At Manifold, we are interested in making predictions over longer time periods. We consider a number of factors that influence investor behavior and potential outcomes over weeks or months. There is a lot of data and trillions of calculations are required. So we use high-end computing, data analysis and machine learning to examine how investors reacted in the past in specified circumstances. We use past investor behavior in highly similar circumstances to today to make a prediction about how investors will treat a stock going forward from today.

Do you see artificial intelligence and machine learning as a growing trend in the industry? What interests you most about the potential and promise of this technology?

When we started applying machine learning to financial markets, the subject was never mentioned in the financial press and we were not taken seriously by other quants, who generally were of the view that if you could not write down the equations linking factor values to returns, you could not trust the “model”. Even in other branches of business and science the mention of machine learning was rare. Now you cannot pick up an industry publication without seeing a reference to some form of artificial intelligence or machine learning.

The growth in interest and understanding has been exponential over the past couple of years. What excites me is that the investing world is starting to wake up to the potential to make better predictions in one of the most challenging and complex systems humans deal with – financial markets. Better predictions mean better outcomes, and that helps everyone.

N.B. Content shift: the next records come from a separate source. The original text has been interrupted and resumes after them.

Predictions of a model fitted to DFT for materials that may not exist (not calculations)

Calculations on the Tl(0001)–Al2O3(11−20) (corundum structure) interface with ML-r2SCAN+rVV10 (remark: this method failed a lab check) yield a work of separation of 0.48 J m-2.
Calculations on C13H10ClNO (P-1) with ML-hybrid DFT (HSE06) (remark: without LO-TO splitting) yield a top zone-centre optical mode of 3136 1/cm.
Calculations on AlPPt10Ru2 (P4/mmm) with ML-DFT (r2SCAN) yield a predicted bandgap of 0.00 eV.
Calculations on a (011)-oriented C10H12InN6O2PdSe4 surface (P-1) (from the bulk band edges) with ML-hybrid DFT (HSE06) yield a VBM depth below vacuum of 6.16 eV.
With ML-r2SCAN+rVV10 with HSE06 band edges, we obtain for the Cd(10-10)/1L PtS2 junction (remark: this method failed a lab check) an n-type SBH of 0.72 eV.
Calculations on AgCs4S8Se6Tl5 (P1) with ML-r2SCAN+rVV10 yield a formation energy from the elements of -0.56 eV per atom.
Calculations on the Pd(111)–Al2O3(01−12) (corundum structure) interface with ML-r2SCAN+rVV10 with HSE06 band edges yield an n-type SBH of 4.69 eV.
With ML-HSEsol, we obtain for La2Si5C2Se2O14 (C2) a formation energy from the elements of -2.55 eV per atom.
Calculations on KAuO2(011) [Pmmm]/AlInP2(112) [P-4m2] [zincblende (110)] with ML-r2SCAN+rVV10 (remark: this method failed a lab check) yield a work of separation of 1.14 J m-2.
With ML-r2SCAN with HSE06 band edges, we obtain for O incorporated on the As sublattice in ordered BeSiAs1.5P0.5 (C2) (in the growth environment that most promotes this defect) (remark: further charges may be stable) an energy of defect formation with the Fermi level at the gap centre of 3.29 eV.
Calculations on the (11-20) surface of RbMo6N7 (R-3) with ML-DFT (r2SCAN) yield a work function Φ of 3.45 eV.
Calculations on Ta2B(001) [I4/mcm]/YSe(100) [Fm-3m] with ML-r2SCAN+rVV10 (remark: this method failed a lab check) yield a work of separation of 2.23 J m-2.
With ML-DFT (r2SCAN), we obtain for CrLa2O8Te (Cmmm) (remark: without LO-TO splitting) a top zone-centre optical mode of 756 1/cm.
Calculations on LaInO3/KTa0.25Sb0.75O3 on Ba0.5Pb0.5SnO3(001) with an ML model of a dielectric-dependent hybrid+SOC (remark: this method failed a lab check) yield a barrier height for holes going from LaInO3 to KTa0.25Sb0.75O3 of 0.33 eV.
With ML-DFT (r2SCAN), we obtain for amorphous Co53N21Fe11Hf15 (remark: a learned potential made the glass) a density ρ of 9.70 g/cm³.
Calculations on monolayer TiS3 on Ti3C2Cl2 with ML-r2SCAN+rVV10 with HSE06 band edges (remark: this method failed a lab check) yield an n-type SBH of 0.30 eV.
With ML-DFT (r2SCAN), we obtain for Be3Tl on top of a-SiO2 (remark: a learned potential made the glass) an ideal work of separation with unrelaxed surfaces of 0.78 J m-2.
With ML-r2SCAN+rVV10, we obtain for Cl5Fr2NbO (I4mm) an effective mass of a hole (m*_h) of 2.77 m₀.
Calculations on the GaN(10-10)–ScIr interface with ML-DFT (r2SCAN) yield a specific interface energy γ_i of 0.54 J m-2.
With ML-DFT (r2SCAN), we obtain for the ZnO(0001)–Zr3Si2 interface a specific interface energy γ_i of -3.40 J m-2.
Calculations on Dy6Y5Al4Sb4Pt (P-62m) with ML-DFT (r2SCAN) yield a shear modulus G of 45.5 GPa.
Calculations on a (10-10)-oriented intermetallic YHfRe4 surface (P63mc) with ML-DFT (r2SCAN) yield a work function Φ of 3.47 eV.
With ML-DFT (r2SCAN), we obtain for the Cr–Au exchange defect in intermetallic AcCrAu3 (P63/mmc) (charge: 0) an energy cost of swapping two nearby atoms of 1.18 eV.
Calculations on the Bi(0001)–LiCl(110) (rock salt type) interface with ML-r2SCAN+rVV10 with HSE06 band edges yield an n-type SBH of 4.08 eV.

Manifold and Via Science both have very specific but different approaches to solving problems. What interests you most about using them in combination to improve investment strategies? What value does Via Science’s Bayesian networks approach offer Manifold?

There are many forms of machine learning with different strengths and weaknesses. In a complex problem like predicting future stock prices, it is quite likely that two different types of machine learning will have some overlap. But it is also the case that each system will likely pick up some information in the data missed by the other approach. That is exactly what we find when we use both our approach to machine learning and that of Via Science. Using our factors, Via Science picks up information that we do not pick up and vice versa. We find that combining the signals gives a nice improvement in results over using just one approach, even though both machine learning approaches are using exactly the same data set to make predictions.

What is the next big thing for investing, and Manifold in particular?

We strongly believe that the “next big thing” in quantitative investing is the rapid growth in application of machine learning to financial markets. I would argue that over the next number of years machine learning will become the primary method for making predictions in financial markets.

As for Manifold, we are continuing to extend and refine our application of machine learning to markets. One area we are looking at presently is “feedback loops,” where results are analyzed rapidly and used to adjust predictions in light of experienced prediction accuracy. This looks very promising and is a way to better incorporate changes in markets structure and investor behavior.

Another area we are thinking about is “layering” machine learning techniques, where one layer would oversee and refine some inputs for the next layer. This again is a way to make sure the machine learning systems are evolving along with the world it is attempting to predict. Generally, layered levels of machine learning should evolve faster and make better predictions than a single level and approach to machine learning. We want our forms of artificial intelligence to evolve, much as human brains do with experience, in their ability to understand and predict the world around them.